26.6.11

A post I never published...

i just stumbled across this, i must have written it quite late some evening. it's a bit rambly, and there's even a half-finished sentence in there, but still, quite insightful




"...to write a work of genius is almost always a feat of prodigious difficulty. Everything is against the likelihood that it will come from the writer’s mind whole and entire. Generally material circumstances are against it. Dogs will bark; people will interrupt; money must be made; health will break down. Further, accentuating all these difficulties and making them harder to bear is the world’s notorious indifference. It does not ask people to write poems and novels and histories; it does not need them. It does not care whether Flaubert finds the right word or whether Carlyle scrupulously verifies this or that fact.

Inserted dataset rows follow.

Relaxed surfaces of Sm4Se4O21H12 (P1)

Miller indices refer to the conventional cell with roughly a = 9.3 Å, b = 7.1 Å, c = 7.1 Å, alpha = 105.1°, beta = 84.3°, gamma = 90.0°. A slab's termination, or an adsorbate's site, needn't be the most stable one. Unless it was free, the lattice is the bulk crystal's, which may come from another functional.

A (001) slab (24 H, 42 O, 8 Se and 8 Sm atoms), relaxed in r2SCAN+rVV10 with the first 31 atoms held:
82
Lattice="7.1684 0 0 0.1991 9.4262 0 0 0 28.3505" pbc="T T F"
O 3.751 8.728 11.748
O 7.224 4.044 11.849
Se 3.561 0.979 11.92
Se 0.158 5.716 12.003
H 2.931 3.857 12.74
H 6.664 8.569 12.721
H 1.429 3.577 12.982
H 5.161 8.37 12.959
O 0.11 1.592 13.188
O 3.556 6.306 13.272
O 2.292 3.569 13.447
O 6.013 8.327 13.436
H 6.463 1.384 13.674
H 0.852 1.546 13.828
H 4.399 6.35 13.767
H 2.896 6.039 13.966
O 4.823 1.435 14.385
H 3.862 1.349 14.599
Se 5.616 4.228 14.721
Se 2.2 8.87 14.726
O 2.16 1.129 14.923
O 5.809 5.897 14.889
H 0.995 5.872 15.115
O 1.906 5.722 15.407
O 5.46 0.94 15.587
O 6.93 3.585 15.613
O 3.497 8.261 15.65
O 0.964 8.431 15.806
Sm 2.106 3.424 15.949
O 4.412 3.839 15.872
Sm 5.82 8.068 15.954
O 6.518 0.616 7.536
H 5.571 0.801 7.707
Se 7.176 3.834 8.012
Se 3.733 8.528 8.043
O 3.734 0.763 8.27
O 0.187 5.481 8.27
H 2.56 5.403 8.374
O 3.391 5.152 8.795
O 6.991 0.416 8.89
O 1.26 3.124 8.955
O 5.902 3.299 9.044
O 4.971 7.826 9.011
O 2.441 7.99 9.035
Sm 3.585 2.933 9.371
Sm 7.278 7.601 9.366
Sm 7.18 1.852 10.687
Sm 3.711 6.498 10.695
O 2.326 1.545 10.872
O 1.41 6.196 10.94
O 4.885 1.52 10.982
O 6.033 6.299 11.041
O 3.878 4.185 11.331
O 0.39 8.92 11.284
H 1.304 8.798 11.576
H 4.759 4.01 11.686
Sm 5.706 2.352 17.418
Sm 2.243 7.006 17.387
O 3.383 1.894 17.576
O 7.083 6.565 17.576
O 0.87 2.18 17.698
O 4.57 6.869 17.727
O 6.019 0.017 17.868
O 2.507 4.715 17.904
H 7.147 9.323 18.119
H 3.427 4.575 18.173
O 2.092 9.232 18.449
O 5.592 4.525 18.545
Se 2.122 1.464 18.643
Se 5.831 6.185 18.679
H 1.581 4.384 19.237
H 5.288 9.094 19.185
H 3.908 8.783 19.836
O 5.494 2.13 19.879
H 0.208 4.103 19.91
O 2.011 6.871 19.857
O 1.1 4.413 20.111
O 4.794 9.098 20.054
H 5.048 1.291 20.165
H 1.566 6.042 20.171
H 1.564 7.629 20.247
H 5.06 2.874 20.307

A (001) slab (24 H, 42 O, 8 Se and 8 Sm atoms), relaxed in r2SCAN+rVV10 with the first 30 atoms held:
82
Lattice="7.1684 0 0 0.1991 9.4262 0 0 0 28.0526" pbc="T T F"
Sm 7.182 1.85 12.424
Sm 3.71 6.497 12.425
O 2.331 1.54 12.528
O 4.874 1.504 12.628
O 1.405 6.161 12.586
O 6.033 6.29 12.702
O 0.399 8.904 12.925
O 3.846 4.183 12.964
H 1.315 8.776 13.207
H 4.743 4.002 13.277
O 3.751 8.728 13.412
O 7.224 4.044 13.514
Se 3.561 0.979 13.584
Se 0.158 5.716 13.668
H 2.931 3.857 14.404
H 6.664 8.569 14.385
H 1.429 3.577 14.646
H 5.161 8.37 14.624
O 0.11 1.592 14.852
O 3.556 6.306 14.936
O 2.292 3.569 15.112
O 6.013 8.327 15.101
H 6.463 1.384 15.338
H 4.399 6.35 15.431
H 0.852 1.546 15.492
H 2.896 6.039 15.63
O 4.823 1.435 16.049
H 3.862 1.349 16.263
Se 5.616 4.228 16.386
Se 2.2 8.87 16.391
H 3.4 2.561 7.831
O 1.555 0.854 7.99
H 0.917 7.064 8.135
H 4.208 3.905 8.155
H 0.951 8.636 8.196
H 0.694 1.157 8.33
O 4.666 5.535 8.258
H 5.56 5.847 8.439
O 3.893 3.035 8.508
O 0.486 7.833 8.522
H 2.156 0.948 8.75
H 4.204 5.54 9.144
O 6.365 0.973 9.315
H 5.391 0.909 9.451
Se 7.124 3.778 9.714
Se 3.687 8.4 9.735
O 3.671 0.651 9.906
O 0.244 5.437 9.86
H 2.372 5.338 10.209
O 3.295 5.204 10.473
O 6.891 0.458 10.563
O 1.235 3.06 10.614
O 4.969 7.728 10.649
O 2.458 7.98 10.837
O 5.902 3.423 10.86
Sm 3.583 2.909 10.965
Sm 7.288 7.59 10.975
O 5.806 5.886 16.618
O 2.138 1.118 16.655
H 0.983 5.855 16.718
O 1.88 5.699 17.045
O 5.459 0.939 17.244
O 6.927 3.549 17.278
O 3.499 8.239 17.306
O 0.952 8.376 17.431
O 4.402 3.793 17.512
Sm 2.1 3.42 17.688
Sm 5.823 8.079 17.691
Sm 5.726 2.324 19.038
Sm 2.253 6.966 18.979
O 3.41 1.938 19.371
O 0.877 2.093 19.383
O 7.107 6.631 19.364
O 4.567 6.787 19.401
O 5.946 0.067 19.565
O 2.416 4.76 19.588
H 7.013 9.267 19.922
H 3.244 4.495 20.005
O 2.161 9.138 20.029
O 5.671 4.448 20.145
Se 2.115 1.354 20.33
Se 5.817 6.101 20.368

Naturally, it will not pay for what it does not want. And so the writer, Keats, Flaubert, Carlyle, suffers, especially in the creative years of youth, every form of distraction and discouragement. A curse, a cry of agony, rises from those books of analysis and confession. ‘Mighty poets in their misery dead’— that is the burden of their song. if anything comes through in spite of all this, it is a miracle, and probably no book is born entire and uncrippled as it was conceived."
Virginia Woolf in A Room of One's Own.

Conceiving a blog lying in bed at night is piss easy. It's fun, and you feel like you're going to create something REVOLUTIONARY. But when you come to the actual thing you're seized by a crippling notion that I think the extract above sums up. Admittedly, I'm writing a blog, not poetry. I feel like I should put some sort of disclaimer here, assuring you that I don't see myself as a young Keats or Flaubert, but you neveIt's not laziness. It's certainly not a lack of self-belief. It's the knowledge that what you're doing will look like a ripple in a tsunami not the ripple in a pavement puddle you fantasize about.

I saw this quote the other day on some photographer's blog whose name I forget and he said he mistrusts people who are more excited about being successful than doing what they're excited about.
I should be excited about writing about what I love, not discouraged by its insignificance.


Ironically, writing about loving to write but feeling insignificant is something that makes me feel significant.